Interesting non-Abelian states, e.g., the Moore-Read Pfaffian and the anti-Pfaffian, offer candidate descriptions of the $\nu = 5/2$ fractional quantum Hall state. But the significant controversy surrounding the nature of the $\nu = 5/2$ state has been hampered by the fact that the competition between these and other states is affected by small parameter changes. To study the phase diagram of the $\nu = 5/2$ state we numerically diagonalize a comprehensive effective Hamiltonian describing the fractional quantum Hall effect of electrons under realistic conditions in GaAs semiconductors. The effective Hamiltonian takes Landau level mixing into account to lowest-order perturbatively in $\kappa$, the ratio of the Coulomb energy scale to the cyclotron gap.
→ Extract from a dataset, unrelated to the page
With r2SCAN+U, we obtain for CsCuRu2O8 (R-3, No. 148) a number of electrons in occupied 5p states per Cs atom of 6.0, an E_F-referenced center of mass of the occupied Cs 5p partial DOS of -7.97 eV, a number of electrons in occupied 3d states per Cu atom of 9.3, an E_F-referenced center of mass of the occupied Cu 3d partial DOS of -3.15 eV, a number of electrons in occupied 4d states per Ru atom of 5.3 and an E_F-referenced center of mass of the occupied Ru 4d partial DOS of -6.52 eV. Calculations on Ca4NiCo3Si8O24 (P1, No. 1) with r2SCAN+U yield a number of electrons in occupied 3d states per Ni atom of 8.2, a nickel 3d band centre (filled states only, valence band top at zero) of -2.73 eV, a number of electrons in occupied 3d states per Co atom of 7.2, a cobalt 3d band centre (filled states only, valence band top at zero) of -2.30 eV, a number of electrons in occupied 3p states per Si atom of 0.9 and a silicon 3p band centre (filled states only, valence band top at zero) of -5.64 eV. Calculations on InSn3 (Immm, No. 71) with r2SCAN yield a number of electrons in occupied 5s states per In atom of 1.3, an E_F-referenced center of mass of the occupied In 5s partial DOS of -5.01 eV, a number of electrons in occupied 5p states per In atom of 1.8, an E_F-referenced center of mass of the occupied In 5p partial DOS of -3.73 eV, a number of electrons in occupied 5s states per Sn atom of 1.5 and an E_F-referenced center of mass of the occupied Sn 5s partial DOS of -6.82 eV. With r2SCAN+rVV10, we obtain for In4SnSe7 (Pmn21) a number of electrons in occupied 4p states per Se atom of 4.5 and a selenium 4p band centre (filled states only, valence band top at zero) of -2.30 eV. With r2SCAN+rVV10, we obtain for Cs4SeF2 (Cmcm, No. 63) a number of electrons in occupied 5p states per Cs atom of 5.9, a cesium 5p band centre (filled states only, valence band top at zero) of -8.64 eV, a number of electrons in occupied 4p states per Se atom of 5.4, a selenium 4p band centre (filled states only, valence band top at zero) of -0.39 eV, a number of electrons in occupied 2p states per F atom of 5.8 and a fluorine 2p band centre (filled states only, valence band top at zero) of -3.69 eV. Calculations on YZrRu6B4 (Pmmm, No. 47) with r2SCAN yield a number of electrons in occupied 4d states per Y atom of 1.9, an E_F-referenced center of mass of the occupied Y 4d partial DOS of -2.38 eV, a number of electrons in occupied 4d states per Zr atom of 2.8, an E_F-referenced center of mass of the occupied Zr 4d partial DOS of -2.27 eV, a number of electrons in occupied 4d states per Ru atom of 7.2 and an E_F-referenced center of mass of the occupied Ru 4d partial DOS of -2.81 eV. Calculations on Ba2Au4ZnSi3 (P-4m2, No. 115) with r2SCAN yield a number of electrons in occupied 5p states per Ba atom of 6.0, an E_F-referenced center of mass of the occupied Ba 5p partial DOS of -13.34 eV, a number of electrons in occupied 5d states per Au atom of 9.6, an E_F-referenced center of mass of the occupied Au 5d partial DOS of -5.17 eV, a number of electrons in occupied 3d states per Zn atom of 10 and an E_F-referenced center of mass of the occupied Zn 3d partial DOS of -7.80 eV. Calculations on C11H15CuN3O5 (P-1, No. 2) with r2SCAN+rVV10 yield a number of electrons in occupied 2p states per N atom of 4.0, a nitrogen 2p band centre (filled states only, valence band top at zero) of -5.51 eV, a number of electrons in occupied 1s states per H atom of 0.6, a hydrogen 1s band centre (filled states only, valence band top at zero) of -6.52 eV, a number of electrons in occupied 3d states per Cu atom of 9.2 and a copper 3d band centre (filled states only, valence band top at zero) of -2.31 eV. Calculations on CaAgAu (C2/m) with r2SCAN yield a number of electrons in occupied 4d states per Ag atom of 9.9, an E_F-referenced center of mass of the occupied Ag 4d partial DOS of -4.91 eV, a number of electrons in occupied 5d states per Au atom of 9.8 and an E_F-referenced center of mass of the occupied Au 5d partial DOS of -4.63 eV. Calculations on BaRh (Pnma, No. 62) with r2SCAN yield a number of electrons in occupied 5p states per Ba atom of 6.0, an E_F-referenced center of mass of the occupied Ba 5p partial DOS of -13.91 eV, a number of electrons in occupied 4d states per Rh atom of 8.6 and an E_F-referenced center of mass of the occupied Rh 4d partial DOS of -2.19 eV. Calculations on CsKCuBr4 (P2_1/m, No. 11) with r2SCAN+U+rVV10 yield a number of electrons in occupied 4p states per Br atom of 5.6 and a bromine 4p band centre (filled states only, valence band top at zero) of -1.51 eV. With r2SCAN, we obtain for Cu4ZnGe (Cmcm, No. 63) a number of electrons in occupied 4p states per Ge atom of 3.4 and an E_F-referenced center of mass of the occupied Ge 4p partial DOS of -4.12 eV.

We also incorporate non-zero width $w$ of the quantum well and sub-band mixing. We find the ground state in both the torus and spherical geometries as a function of $\kappa$ and $w$. To sort out the non-trivial competition between candidate ground states we analyze the following 4 criteria: its overlap with trial wave functions; the magnitude of energy gaps; the sign of the expectation value of an order parameter for particle-hole symmetry breaking; and the entanglement spectrum. We conclude that the ground state is in the universality class of the Moore-Read Pfaffian state, rather than the anti-Pfaffian, for $\kappa < {\kappa_c}(w)$, where ${\kappa_c}(w)$ is a $w$-dependent critical value $0.6 \lesssim{\kappa_c}(w)\lesssim 1$. We observe that both Landau level mixing and non-zero width suppress the excitation gap, but Landau level mixing has a larger effect in this regard. Our findings have important implications for the identification of non-Abelian fractional quantum Hall states.